Anthony McCall’s “work in the Seventies had a more conceptual bent, nowadays McCall says that he wants to evoke the human figure — an effect underlined by the titles” ((Sooke, Alistair (2011) ‘Anthony McCall: Vertical Works, Ambika P3, London, review’, The Telegrpah, 4th March: p. 3. )  )) I feel as though his work evokes a potential abstract human essence within the space giving the site an unknowingly presence. Also I felt simultaneously that the art created a personal relationship with the audience through communication within the piece. This feature supported the personal individual response to the installation. I believe the real outcome of art is the response in which you have towards it. This reinforces the fact that the real piece of art, in this case, has intangible qualities which can rarely be shared from audience to audience.

The strange ability to touch the beams of light, due to a layer of aesthetic thin mist that filled the air, was a bizarre phenomenon. It felt as though the rules, conventions and traditional qualities of a light disappeared. The capability to see the beams for what they are and what they evoke inside of you as supposed to be used as a tool to view material vitalised the importance and the focus of the piece and therefore had a massive impact on your senses. Firstly your eyes were drawn to the projection. The focus on the room was very much the light but where in the room do you look? Do you wish to look on the wall where the light is projected or is there something about staring in to the hazy light that you would find appealing? Either way you look at this, separate performances appeared. For example as you stared in to the light you were ever so slightly blinded but due to the fact there were limited objects in the environment a feeling of harmony was achieved. Yes, occasional collisions occurred with other viewing audience members but all these emotions together created a sense of ‘a shared experience’. Another sense explored in this performance would be sound. The distorted sound of other audience members talking created quite an enjoyable backdrop to the performance. This sounds, however inaudible they were, made the piece feel connected with us as audience members as we could understand sections of text.

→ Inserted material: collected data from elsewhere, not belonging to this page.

A periodic cell (Ge26NSi27, atomic moments summing to 0.4 μB), relaxed in r2SCAN:
54
Lattice="-8.3202 0 8.3202 0 8.3202 8.3202 -8.3202 8.3202 0" pbc="T T T"
Ge -2.711 2.712 0.029
Ge -0.019 2.714 2.712
Ge -5.603 8.301 2.716
Ge -5.548 2.785 2.774
Ge -2.775 5.55 2.778
Si -4.159 4.168 4.16
Si -6.941 6.931 4.157
Si -9.719 9.713 4.157
Ge -2.77 2.785 5.546
Ge -5.544 5.55 5.542
Ge -8.322 8.323 5.541
Ge -5.545 11.084 5.547
Ge -8.295 2.713 5.61
Ge -13.907 8.319 5.591
Ge -2.715 8.298 5.606
Si -6.929 4.174 6.933
Si -9.709 6.942 6.931
Si -4.161 6.93 6.939
Si -12.477 9.713 6.921
Si -6.937 9.711 6.936
Si -9.706 12.498 6.934
Ge -5.606 2.713 8.298
Ge -8.319 5.555 8.32
Ge -11.096 8.324 8.321
Ge -5.542 8.325 8.32
Ge -8.32 11.102 8.32
Ge -11.046 13.918 8.329
N -8.316 16.632 8.321
Si -15.463 9.515 9.491
Si -9.535 15.476 9.524
Si -9.705 4.175 9.71
Si -12.479 6.931 9.702
Si -6.929 6.943 9.71
Si -9.701 9.711 9.706
Si -4.162 9.712 9.722
Si -12.485 12.472 9.711
Si -6.934 12.497 9.707
Ge -8.333 13.918 11.043
Ge -8.317 8.324 11.1
Ge -2.734 8.318 11.052
Ge -11.095 11.084 11.094
Ge -13.868 13.857 11.093
Si -9.698 6.93 12.483
Si -12.479 9.703 12.481
Si -6.918 9.712 12.482
Si -15.248 12.473 12.478
Si -9.711 12.472 12.485
Si -12.481 15.244 12.481
Ge -16.628 13.92 13.919
Ge -11.093 13.857 13.868
Si -12.476 12.472 15.251
Si -15.433 15.48 15.434
Si -9.497 9.512 15.467
Ge -13.915 13.92 16.632

A periodic cell (Ge26NSi27, atomic moments summing to 0.4 μB), relaxed in r2SCAN:
54
Lattice="-8.3202 0 8.3202 0 8.3202 8.3202 -8.3202 8.3202 0" pbc="T T T"
Ge -2.714 2.715 0.032
N -0.061 0.06 0.073
Ge -2.732 0.011 2.731
Ge -0.026 2.715 2.714
Ge -5.613 8.301 2.701
Ge -5.554 2.788 2.78
Ge -2.776 5.557 2.78
Si -4.159 4.172 4.161
Si -6.937 6.932 4.156
Si -9.721 9.719 4.167
Ge -5.543 5.553 5.543
Ge -8.32 8.323 5.539
Ge -5.537 11.076 5.539
Ge -8.29 2.698 5.622
Ge -2.776 2.789 5.554
Ge -2.699 8.298 5.618
Si -6.926 4.171 6.93
Si -9.701 6.934 6.926
Si -4.156 6.932 6.938
Si -12.478 9.701 6.917
Si -6.93 9.708 6.931
Si -9.694 12.497 6.927
Ge -5.619 2.694 8.291
Ge -8.316 5.547 8.32
Ge -11.09 8.314 8.312
Ge -5.539 8.323 8.321
Ge -8.315 11.096 8.316
Ge -11.031 13.927 8.32
Si -15.511 9.511 9.49
Si -9.534 15.51 9.53
Si -9.71 4.179 9.714
Si -12.48 6.929 9.694
Si -6.925 6.937 9.705
Si -9.697 9.702 9.7
Si -4.169 9.719 9.724
Si -12.476 12.464 9.699
Si -6.926 12.495 9.697
Ge -8.321 13.925 11.032
Ge -8.311 8.317 11.097
Ge -11.088 11.079 11.088
Ge -13.858 13.851 11.079
Si -9.69 6.927 12.486
Si -12.472 9.694 12.474
Si -6.915 9.702 12.486
Si -15.235 12.453 12.454
Si -9.699 12.465 12.477
Si -12.457 15.23 12.458
Ge -11.079 13.85 13.86
Ge -16.613 13.888 13.885
Ge -13.873 16.619 13.877
Si -12.455 12.454 15.24
Si -15.362 15.403 15.363
Si -9.494 9.512 15.512
Ge -13.883 13.89 16.619

A periodic cell (Ge26NSi27, charge -1), relaxed in r2SCAN:
54
Lattice="-8.3202 0 8.3202 0 8.3202 8.3202 -8.3202 8.3202 0" pbc="T T T"
Ge -2.655 2.67 0.028
Ge -8.311 5.663 2.692
Ge -10.986 8.338 2.692
Ge -5.542 2.785 2.779
Si -6.905 6.984 4.148
Si -4.159 4.177 4.162
Si -9.668 9.742 4.15
Ge -2.786 2.756 5.535
Ge -5.581 5.537 5.538
Ge -11.068 5.554 5.57
Ge -0.014 5.576 5.567
Ge -8.303 8.339 5.555
Ge -2.76 8.304 5.563
Ge -8.293 2.669 5.665
Ge -13.945 8.338 5.655
Si -4.18 6.924 6.917
Si -6.92 9.735 6.948
Si -9.725 12.481 6.916
Si -6.904 4.139 6.977
Si -9.68 6.953 6.959
Si -12.489 9.74 6.973
N -0.436 7.856 7.88
Ge -8.302 5.54 8.34
Ge -2.755 5.577 8.305
Ge -13.946 5.665 8.33
Ge -11.083 8.338 8.337
Ge -5.534 8.329 8.325
Ge -8.314 11.123 8.325
Ge -13.832 11.118 8.413
Si -9.556 15.431 9.346
Si -9.664 4.14 9.739
Si -6.918 6.948 9.723
Si -12.491 6.985 9.736
Si -15.265 9.694 9.7
Si -9.691 9.734 9.721
Si -4.146 9.719 9.725
Si -6.919 12.512 9.72
Si -12.43 12.54 9.754
Ge -11.103 5.538 11.062
Ge -8.315 8.328 11.107
Ge -13.825 8.415 11.136
Ge -16.546 11.124 11.133
Ge -11.053 11.127 11.129
Ge -13.829 13.912 11.131
Si -9.723 6.925 12.463
Si -6.914 9.719 12.495
Si -12.418 9.754 12.542
Si -15.204 12.543 12.534
Si -9.653 12.504 12.511
Si -12.443 15.299 12.516
Ge -13.831 11.127 13.908
Si -12.448 12.505 15.307
Si -9.544 9.335 15.416
Si -15.61 15.43 15.404

A periodic cell (Ge26NSi27, charge -1), relaxed in r2SCAN:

McCall, Anthony (2011) ‘Between You and I’, Ektoras Binikos, online: http://www.youtube.com/watch?v=-RpBPgWZQCw (accessed 4th April 2013. )

This sense is something I wish my audience to experience in Safe House – the ability to share an experience in such close proximity with an audience member but at the same time it be evoking completely separate ideas and emotions.

The notion that the audience are in control of the outcome is a main theme throughout my performance and research and this, similarly in McCall’s works, enables viewers to experience an individual performance and take from it separate ideas and emotions. This is great when analysing audience responses and letting the piece evolve in to something bigger and potentially new throughout the future.